OF all the things travelling is supposed to teach you, of all the ways it is supposed to change, broaden and expand you, I came back with only one nugget of self-discovery: I hate "stuff".

I have a fear and a contempt for clutter and possessions. Ten months overseas in 10 countries living out of a 16kg backpack taught me that I needed to possess very little to get by. If you can't fit it in your bag, bin it.

This spirit of living lightly seems unwittingly adopted by those who plug into the digital age with such enthusiasm, those who reject buying "things" for buying their virtual equivalent. My peers want no longer to own an impressive CD collection or see their books line walls as wordy insulation. Why buy stacks of CDs when you can connect to the endless jukebox of Spotify or a 10,000-track strong MP3 player.

It's a weird anti-consumerist consumerism. You buy more (100 books) but own less (one Kindle). A phone, say, is a camera, a computer and an MP3 player. All gadgets must multi-task: rare is the occasion you ask for the time and someone consults a watch.

Although I've not yet succumbed to iPods and iPads and Kindles, my refusal to buy a television, thought insanely old fashioned, is just about ahead of its time as young folks join me in watching television on their laptops, rather than on traditional telly boxes.

I wonder if the trend towards being data-heavy and possession-light goes some way to explain the decent demise of HMV and Blockbuster.
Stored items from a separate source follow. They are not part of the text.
DFT results

At the HSE06-D3(BJ)//r2SCAN+rVV10 level, the etch step (*Ge)(*GeF)(*Si)SiF → the surface without it + SiF2(g) (SiF2 leaving, with its neighbour's F) on Si0.5Ge0.5(100) (2×1) reconstruction with one F on each atom of the dimers (one Si at the site coordinated before the step to F at 1.59 Å, Si at 2.36 Å and Ge at 2.39 and 2.47 Å, 1.22 nm² simulation cell) (remark: not checked against measurements; one random arrangement of the alloy) shows a reaction energy to the separated products, at the best site found of 3.27 eV.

DFT results

1. ErCo₄B [P6/mmm]: r2SCAN absorption of a small sphere in water (400 to 700 nm) 15 μm²/μm³, absorption of a small sphere in water (700 to 1350 nm) 4.1 μm²/μm³
2. Sr₂MgZn₄Ge₃ [P4̄m2]: r2SCAN absorption of a small sphere in water (400 to 700 nm) 11 μm²/μm³, absorption of a small sphere in water (700 to 1350 nm) 5.7 μm²/μm³
3. MoNi₁₂Ge₃ [P4/mmm]: r2SCAN absorption of a small sphere in water (400 to 700 nm) 13 μm²/μm³, absorption of a small sphere in water (700 to 1350 nm) 2.5 μm²/μm³
4. LaAsTe [P4/nmm]: r²SCAN+rVV10 absorption of a small sphere in water (400 to 700 nm) 18 μm²/μm³, absorption of a small sphere in water (700 to 1350 nm) 9.2 μm²/μm³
| Formula | Symmetry | Theory | Bulk modulus [GPa] |
|---|---|---|---|
| YSc4AlN6 | No. 6 | PET-MAD-S 1.6+D3(BJ) (machine-learned potential) | 180 |
| ordered Cd0.25Zn0.75O | No. 160 | MACE-MPA-0 (machine-learned potential) | 113 |
| NaAg3F4 | No. 221 | PET-MAD-S 1.6 (machine-learned potential) | 67 |
| Hf2GeSi3N8 | No. 6 | MACE-MPA-0 (machine-learned potential) | 153 |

With PET-OMat-S (machine-learned potential), we obtain for GdYP2 in R-3m a stiffness matrix element C44 of 65.51 GPa, a ν_H of 0.234, a polycrystalline longitudinal sound velocity of 5.176 km s⁻¹, an isotropic aggregate V_S of 3.049 km s⁻¹ and a Debye temperature from elastic constants of 352.6 K.

With GFN1-xTB (tight binding), we obtain for β-silicon carbide a stiffness matrix element C44 of 176.9 GPa, a ν_H of 0.226, a Vickers hardness (empirical model) of 20.74 GPa, a polycrystalline longitudinal sound velocity of 11.46 km s⁻¹, an isotropic aggregate V_S of 6.819 km s⁻¹ and a Debye temperature from elastic constants of 1002 K. Measurements on SiC (F-43m) find a C44 of 250 GPa (3C), a Poisson's ratio of 0.19 (β), a microindentation hardness of 2500 kgf/mm², or 24.52 GPa (β, cubic), a longitudinal speed of sound of 11.2 km/s (cubic) and a Debye temperature of 1200 K (3C). Measurements on SiC (phase not stated) find a transverse speed of sound of 7220 m/s (ceramic, sintered plate, average of nine points, ultrasonic pulse-echo).

Calculations on bcc tungsten with DFT-PBEsol yield a stiffness matrix element C44 of 149.1 GPa. In experiments on it, the C44 is 160.83 GPa (cubic, single crystal, 297 K).

Calculations on MgZn4S5 in R3m with MACE-MPA-0+D3(BJ) (machine-learned potential) yield a stiffness matrix element C44 of 20.66 GPa.

With MACE-MPA-0 (machine-learned potential), we obtain for Ba3ZrNb2O9 in P4/mmm a stiffness matrix element C44 of 61.86 GPa, a ν_H of 0.289, a polycrystalline longitudinal sound velocity of 6.372 km s⁻¹, an isotropic aggregate V_S of 3.471 km s⁻¹ and a Debye temperature from elastic constants of 470.7 K.

Calculations on mercury zinc sulfide (HgZnS2) in #156 with Stillinger-Weber (force field) yield a stiffness matrix element C44 of 22.89 GPa.

With DFT (LDA), we obtain for InGaAsSb in #160 (remark: doubtful) a stiffness matrix element C44 of 26.66 GPa, a ν_H of 0.278, a Vickers hardness (empirical model) of 4.525 GPa, a polycrystalline longitudinal sound velocity of 4.131 km s⁻¹, an isotropic aggregate V_S of 2.291 km s⁻¹ and a Debye temperature from elastic constants of 251.0 K.

With SevenNet-l3i5 (machine-learned potential), we obtain for Ba2ScBiO6 in P4/mmm a stiffness matrix element C44 of 63.79 GPa.

Calculations on Hf3Zr2Si4N in #160 with SevenNet-l3i5 (machine-learned potential) (remark: doubtful: it relaxed to a cell whose proportions differ from the given one's by over 8%) yield a stiffness matrix element C44 of 94.57 GPa, a ν_H of 0.354, a polycrystalline longitudinal sound velocity of 5.259 km s⁻¹, an isotropic aggregate V_S of 2.501 km s⁻¹ and a Debye temperature from elastic constants of 322.5 K.

With PET-OMAD-S (machine-learned potential), we obtain for scandium aluminum nitride (Sc4AlN5) in #166 a stiffness matrix element C44 of 144.8 GPa, a ν_H of 0.203, a polycrystalline longitudinal sound velocity of 9.751 km s⁻¹, an isotropic aggregate V_S of 5.953 km s⁻¹ and a Debye temperature from elastic constants of 892.2 K.

With DFT-PBE, we obtain for lead tin selenide (PbSnSe2) in #166 a stiffness matrix element C44 of 41.94 GPa, a ν_H of 0.248, a polycrystalline longitudinal sound velocity of 3.498 km s⁻¹, an isotropic aggregate V_S of 2.025 km s⁻¹ and a Debye temperature from elastic constants of 217.9 K.

Calculations on Fe4PtNi3 intermetallic in #123 with PET-OMat-S (machine-learned potential) yield a stiffness matrix element C44 of 119.9 GPa, a ν_H of 0.279, a polycrystalline longitudinal sound velocity of 5.247 km s⁻¹, an isotropic aggregate V_S of 2.903 km s⁻¹ and a Debye temperature from elastic constants of 421.6 K.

Calculations on Cu₁₁V₆O₂₆ in P1̄, no. 2 with r2SCAN+U (remark: with a line 83% as strong at 700 cm⁻¹) yield a frequency ω of the phonon with the highest infrared intensity of 670 1/cm. With r2SCAN+U, we obtain for Li₄Ni₃Ti₅O₁₆ in Cm, no. 8 (remark: with a line 100% as strong at 308 cm⁻¹) a frequency ω of the phonon with the highest infrared intensity of 286 1/cm. Calculations on inverse spinel NiFe₂O₄ in P4₁22, no. 91 with r2SCAN+U yield a frequency ω of the phonon with the highest infrared intensity of 560 1/cm, an integrated intensity of the strongest infrared band of 1591 km/mol per formula unit, a ΣI_IR/V (all modes) of 75.89 km/mol per Å³, an IR intensity ratio I_max/ΣI of 29 % and a highest Γ-point phonon frequency without LO–TO splitting of 704 1/cm. Experimentally, NiFe2O4 (inverse spinel, Fd-3m) has a highest zone-centre phonon of 704 cm⁻¹ (single crystal, 300 K, polarized Raman spectroscopy). With r2SCAN+U, we obtain for CuTi2O2(PO4)2 in P21/c (remark: with a line 94% as strong at 670 cm⁻¹) a frequency ω of the phonon with the highest infrared intensity of 1047 1/cm. With r2SCAN+U, we obtain for K₂Cu₃Ge₅O₁₄ in P1̄, no. 2 (remark: with a line 98% as strong at 463 cm⁻¹) a frequency ω of the phonon with the highest infrared intensity of 780 1/cm. Calculations on CuNiF₆ in R3̄, no. 148 with r2SCAN+U (remark: with a line 92% as strong at 583 cm⁻¹) yield a frequency ω of the phonon with the highest infrared intensity of 533 1/cm. Calculations on Ca5CuO6 in C2/m with r2SCAN+U (remark: with a line 83% as strong at 259 cm⁻¹) yield a frequency ω of the phonon with the highest infrared intensity of 271 1/cm.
First-principles data

* SrCo2As2 (space group I4/mmm): r²SCAN CIELAB chroma 4, lightness L* 72, colour coordinate a* -1, b* 4, lowest plasma energy ħω_p over all polarisations 2.70 eV, E_p,mid/E_p,max of the three principal plasma energies 0.71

DFT results

With r²SCAN+rVV10, we obtain for SnHgAg₂Te₂Se₂ (#42) a density of 6.47 g cm⁻³.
Computed values

ZrPd6Ag (space group P4/mmm) by DFT-r2SCAN → optical dielectric constant (real part, 633 nm) 8.7, ε″(633 nm) 27
Ir3Ga (space group Imm2) by DFT-r2SCAN → optical dielectric constant (real part, 633 nm) 0.47, ε″(633 nm) 33
Ca3NiGa3Ge2 (space group P-62m) by DFT-r2SCAN → optical dielectric constant (real part, 633 nm) 5.1, ε″(633 nm) 29
monoclinic Pd₄Ge₃Si (space group Pm, monoclinic) by DFT-r2SCAN → optical dielectric constant (real part, 633 nm) 2.8, ε″(633 nm) 21
hexagonal ScAg₄Sn (space group P6/mmm, hexagonal) by DFT-r2SCAN → optical dielectric constant (real part, 633 nm) -7.1, ε″(633 nm) 15
cubic MnAlCr₄S₈ (space group F4̄3m, cubic) by DFT-r2SCAN → optical dielectric constant (real part, 633 nm) 9.0, ε″(633 nm) 2.5
tetragonal Ca₂IrIn₈ (space group P4/mmm, tetragonal) by DFT-r2SCAN → optical dielectric constant (real part, 633 nm) -17, ε″(633 nm) 25
tetragonal ZrTa₄Mo₅ (space group P4/mmm, tetragonal) by DFT-r2SCAN → optical dielectric constant (real part, 633 nm) -3.1, ε″(633 nm) 16
tetragonal MgRu₂As₂ (space group I4/mmm, tetragonal) by DFT-r2SCAN → optical dielectric constant (real part, 633 nm) 11, ε″(633 nm) 11
cubic Mg₂Rh₆C (space group Fm3̄m, cubic) by DFT-r2SCAN → optical dielectric constant (real part, 633 nm) -11, ε″(633 nm) 13
ScRh2Ge2 (space group I4/mmm) by DFT-r2SCAN → optical dielectric constant (real part, 633 nm) 2.0, ε″(633 nm) 18
orthorhombic Y₂AgGa (space group Amm2, orthorhombic) by DFT-r2SCAN → optical dielectric constant (real part, 633 nm) -5.8, ε″(633 nm) 15
tetragonal SrCuAgSn₂ (space group I4̄m2, tetragonal) by DFT-r2SCAN → optical dielectric constant (real part, 633 nm) 4.6, ε″(633 nm) 12
cubic Zr₂MoRh (space group Fm3̄m, cubic) by DFT-r2SCAN → optical dielectric constant (real part, 633 nm) -2.6, ε″(633 nm) 25
tetragonal SrNbIr (space group P4/nmm, tetragonal) by DFT-r2SCAN → optical dielectric constant (real part, 633 nm) 5.4, ε″(633 nm) 13
trigonal BaY₂Se₃ (space group P3̄m1, trigonal) by r2SCAN+rVV10 → optical dielectric constant (real part, 633 nm) -1.6, ε″(633 nm) 1.3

r²SCAN+rVV10 predicts that wurtzite AlN containing 50 at.% chromium relative to total cations (no applied stress, one quasirandom Al₂₄Cr₂₄N₄₈ supercell, single-domain homogeneous reversal by way of the h-BN-type structure) (remark: not checked against measurements; an electronic state is unsure; a structure has almost no gap, so the k-mesh may be too coarse) has an energy of the reversed state relative to the start, with the dopants left in place of 0.1 meV per formula unit.
DFT (LDA) predicts that polar orthorhombic (Pca21) ZrO2 with Ti on 6.25% of the cation sites ((001) film at +3% biaxial strain, one quasi-random Zr30Ti2O64 cell, uniform polarization reversal with the polar and spacer layers swapping roles) (remark: not checked against measurements) has an energy of the reversed state relative to the start, with the dopants left in place of 0.0 meV per formula unit and a spontaneous polarization (half the charge switched along c) of 42.4 μC/cm².
DFT (r2SCAN) predicts that polar orthorhombic (Pca21) HfO₂ with Sr on 3.12% of the cation sites and compensating vacancies on 1.56% of the O sites (ε = +2% (biaxial), (111) film, Hf₃₁SrO₆₃ SQS supercell, uniform P reversal, spacer and polar layers trading places) (remark: not checked against measurements) has an energy of the reversed state relative to the start, with the dopants left in place of 11.2 meV per formula unit and a spontaneous polarization (half the charge switched along c) of 42.8 μC/cm².
DFT (r2SCAN) predicts that Ti-alloyed polar Pca2₁ Hf₀.₅Zr₀.₅O₂ with Ti on 3.12% of cation sites (fully relaxed at zero stress, one Zr₁₆Hf₁₅TiO₆₄ special quasirandom structure, uniform switching path that exchanges the polar and spacer layers) (remark: not checked against measurements) has an energy of the reversed state relative to the start, with the dopants left in place of 0.4 meV per formula unit and a spontaneous polarization (half the charge switched along c) of 51.4 μC/cm².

Calculated properties

crystal & space group & theory & co-polarized second-harmonic d coefficient at 532 nm along the optimal direction [pm/V] & powder d_eff (λ = 532 nm) [pm/V] & nonlinear optical figure of merit d²/n³ for phase matching at 532 nm [pm²/V²] & maximum phase-matched d_eff at 532 nm [pm/V] \\
\hline
cristobalite-type phosphoryl nitride & No. 24 & at 532 nm, r2SCAN carried to HSE06's gap by Miller's rule & 2.85 & 2.09 & 0.71 & 1.92 \\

Q: What does r²SCAN give for MgSnSi₂O₇ in C2, No. 5 (on the lattice of MgTiSi2O7)?
A: The median energy of the optical transitions is 12.79 eV.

On a whim, I popped into an HMV last Saturday for the first time in years. Dark, cluttered and deadened, my first thought was: "How will this survive?"

And so the news on Monday that it will not survive caused no surprise. As I wandered around shelves, confused by intermittent discount stickers and nonsensical positioning of CDs, DVDs and T-shirts, I also wondered about bookshops. Will books one day go the way of vinyl? Will there be a time when we have to hunt out specialist bookshops in the same way hipsters forage for record stores?

Even while the digital-only trend beds in, we know to expect a backlash as people survey their two or three sleek, multi-tasking devil boxes and wonder where the colour and magic has gone. Already you can witness these two strands creeping parallel as sales figures show a 1000% increase on sales of digital tablets this Christmas from last and a 44% leap in sales of vinyl records between 2010 and 2011.

HMV suffered badly for failing to expand its online presence and take the digital era seriously. It stuck doggedly to offering a high street experience but neglected to put any effort into making that experience worthwhile or enjoyable for customers. The threat to 4000 jobs is a terrible thing but HMV was no valuable pit stop for music lovers and its loss is not so dreadful in itself. But I wonder if the day will come when we once again want something to hold, to turn over; some sleeves to read.

Soon we'll be moseying along high streets full of pound stores, bookmakers and pawn shops looking for somewhere to buy something tangible and not conjured from thin air.